THE community turned out in force to watch an historic bridge in a North Yorkshire village swing in to life as it celebrated its 150th birthday.

On Sunday (July 31) villagers in Cawood, downstream from York, celebrated 150 years since the opening of Cawood Bridge across the River Ouse.

Villagers and visitors gathered to hear a speech from W.H. Nicholson, chairman of the Cawood Bridge Company as portrayed by local actor, Chris Cade. There were exhibitions, water ski demonstrations and live music from local band, The Sick Notes.

Margaret Brearley, chair of the Cawood Castle Garth Group, whose members have been researching the history of Cawood Bridge, said: “We are privileged to have the use of the bridge which makes such a difference to our lives here.

“Without the bridge, the only way across the river is through Selby adding an extra 11 miles to the journey from York.

“We are lost without access to the bridge, which can happen when the river floods.”

York Press: Cawood Bridge swings open during the event. Picture: Mike CowlingCawood Bridge swings open during the event. Picture: Mike Cowling

On the day ten-year-old Toby Settle won the chance to open the bridge during the celebrations. 

People gathered in The Ferry Inn garden between 11am and 11.30am and there was a free exhibition in the village hall, and self-guided tour of the village, with the highlight being a grand opening of the bridge at 12 noon.

Members of Cawood Water Ski Club also provided a demonstration of their skills on the River Ouse.

Margaret said that, before Cawood Bridge was built, the Archbishop of York controlled the river traffic and owned the right to operate a ferry.

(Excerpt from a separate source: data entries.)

Calculated properties

When a neutral vacancy on the Zn sublattice (site 4 of 4) in monoclinic MgZn7O8 in C2, #5 (32-atom host supercell) is calculated with r2SCAN meta-GGA, the mean outward shift of the defect site's first shell of neighbours is 0.223 Å and the largest shift of a host atom is 0.243 Å.
We ran r2SCAN meta-GGA on a sheet of Ca2HgI4 in R-3m (1 layer) and found that its mean electron effective mass is 0.62 m_e.
When neutral interstitial H in monoclinic Ba6S5Te in C2/m, #12 (36-atom host supercell) is calculated with r2SCAN meta-GGA, the net spin moment of the cell is 1 μB and the largest spin moment on one atom is 0.300 μB.
We ran MACE-MPA-0 (machine-learned potential) on monoclinic Mg2Hg4S2Te3Se in Cm, #8 and found that its transverse speed of sound in a polycrystal is 1.487 km/s and its elastic Debye temperature is 157.6 K.
When Bi replacing Sn in cubic BaSrHgSn in F-43m, #216 (1 in every 8 substituted) is calculated with r2SCAN+D3(BJ)-ATM, the calculated widest gap near the Fermi level is 0.309 eV and the calculated gap between filled and empty levels is 0.000 eV.
We ran DFT (PBEsol) on tetragonal Ti5RhPd4 in P4/mmm, #123 and found that its formation energy is -0.59 eV/atom.
When the (101) surface of tetragonal WRu3Si2 in P4/mmm, #123 (11.0 Å thick film) is calculated with DFT (PBEsol), the work function is 4.42 eV.
We ran HSE06 hybrid DFT on the (0001) surface of rhombohedral Ta2W5 in R-3m, #166 (19.3 Å thick film) and found that its work function is 4.24 eV.
When neutral Tl on the Os site in rhombohedral OsTlO3 in R-3, #148 (40-atom host supercell) is calculated with HSEsol (remark: doubtful), the calculated widest gap near the Fermi level is 0.498 eV.
When the (110) surface of CsBeCl3 in C2/m (7.0 Å film) is calculated with HSE12, the calculated band gap is 6.74 eV.
We ran r2SCAN+rVV10 on ZnMn2SnO6 in R3 and found that its largest spin moment on one atom is 4.072 μB.
When monoclinic MnMo5Ru2C4N4 in Cm, #8 (pair in the middle configuration) is calculated with r2SCAN+SOC (remark: doubtful: the cells may differ in a second way, such as a distortion that only some of them made, so their differences needn't come from the stated change), the interaction energy of the pair (negative for attraction) is -0.645 eV.
When a neutral In-on-Au antisite (site 2 of 6) in Au12AgIn3 in Amm2 (32-atom cell) is calculated with HSE06 hybrid DFT, the density of states within about 0.4 eV of the Fermi level is 0.249 states/eV per atom.
When the (100) surface of monoclinic Sn5SSe4 in C2/m, #12 (12.1 Å thick film) is calculated with DFT (PBEsol), the ionization energy is 4.78 eV.
We ran r2SCAN meta-GGA on the (100) surface of tetragonal MgIr8 in I4/mmm, #139 (8.2 Å thick film) and found that its mean distance to the nearest neighbour is 2.616 Å, its distance between the film's outermost nuclei is 6.568 Å and its shortest distance between two atoms is 2.588 Å.
When triclinic Zn2GeSiAs4 in P1, #1 is calculated with r2SCAN meta-GGA, the calculated band gap is 0.00 eV.
We ran DFT (PBEsol) on orthorhombic UScS3 in Cmcm, #63 and found that its density of states within about 0.4 eV of the Fermi level is 1.308 states/eV per atom, its spin polarisation near the Fermi level is 81.77 % and its largest spin moment on one atom is 2.027 μB.
We ran HISS on the (010) surface of orthorhombic Pt5NiGeSi2 in Amm2, #38 (11.5 Å thick film) and found that its calculated band gap is 0.00 eV.
When the (110) surface of orthorhombic Fe5CoPt4 in Pmmm, #47 (6.5 Å thick film) is calculated with vdW-DF2 (remark: doubtful: it includes the strain energy of another functional's geometry), the surface energy is 1.27 J/m2.
When a neutral vacancy on the vanadium sublattice in tetragonal V2Ni9Ge in P4/mmm, #123 (48-atom host supercell) is calculated with r2SCAN meta-GGA, the density of states within about 0.4 eV of the Fermi level is 0.794 states/eV per atom, the spin polarisation near the Fermi level is 11.73 %, the net spin moment of the cell is 1.212 μB and the largest spin moment on one atom is 0.387 μB.
When a slab model of the (001) surface of Ca4PtAu (ca. 11 Å thick, in the ordered crystal's own setting, outermost Ca sites occupied by Sr) is calculated with r2SCAN meta-GGA, the density of states within about 0.2 eV of the Fermi level is 0.605 states/eV per atom.
We ran BEEF-vdW on a neutral vacancy on the Sb sublattice (site 1 of 2) in a sheet of Sb3Se4 (28-site supercell, μ_Sb at the Sb-rich limit) (remark: doubtful: it includes the strain energy of another functional's geometry) and found that its formation energy is -1.28 eV.
When Ga3Al5N4P4 in Pm is calculated with HSE06 hybrid DFT, the calculated widest gap near the Fermi level is 0.603 eV and the calculated gap between filled and empty levels is 0.603 eV.
When the (001) surface of cubic CaSnF6 in Fm-3m, #225 (12.7 Å thick film) is calculated with r2SCAN meta-GGA, the ionization energy is 9.64 eV.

“The crossing was hazardous especially in winter with short days and strong tides. This resulted in tragic incidents of drowning and a call from local residents for a bridge to be built,” said Margaret.

“In 1869 a meeting was held at the Commercial Inn at Cawood (now the Ferry Inn) to discuss building a bridge. This resulted in the Cawood Bridge Company being formed, led by William Nicholson, a gentleman from The Grange in Cawood. A window commemorating the Nicholson family is in Cawood church.”

The Cawood Bridge Act was passed by Parliament in 1870. This gave the Cawood Bridge Company the right to operate the bridge. The Bridge was funded by a combination of donations, shares and loans to meet its cost of £10,500. Tolls were charged until the local authority took over the Bridge in 1880.

The chief engineer for the bridge was Robert Hodgson (1817- 1877). He was born in Edinburgh and trained with the North Eastern Railway Company.

A quote from the Yorkshire Gazette August 3, 1872, states: “The bridge is an elegant iron structure - and is built on the swivel principle, with two open spans of considerable width, so that vessels can pass through the bridge without lowering their sails or casting off their towing ropes.”

The opening of Cawood Bridge took place on July 31 1872 when members of the Cawood Bridge Company and some contractors, paraded from the Commercial Inn.

Several carriages followed, and on arriving at the centre of the bridge the directors declared the Cawood Bridge formally open. There is a plaque in the centre of the bridge that marks this occasion.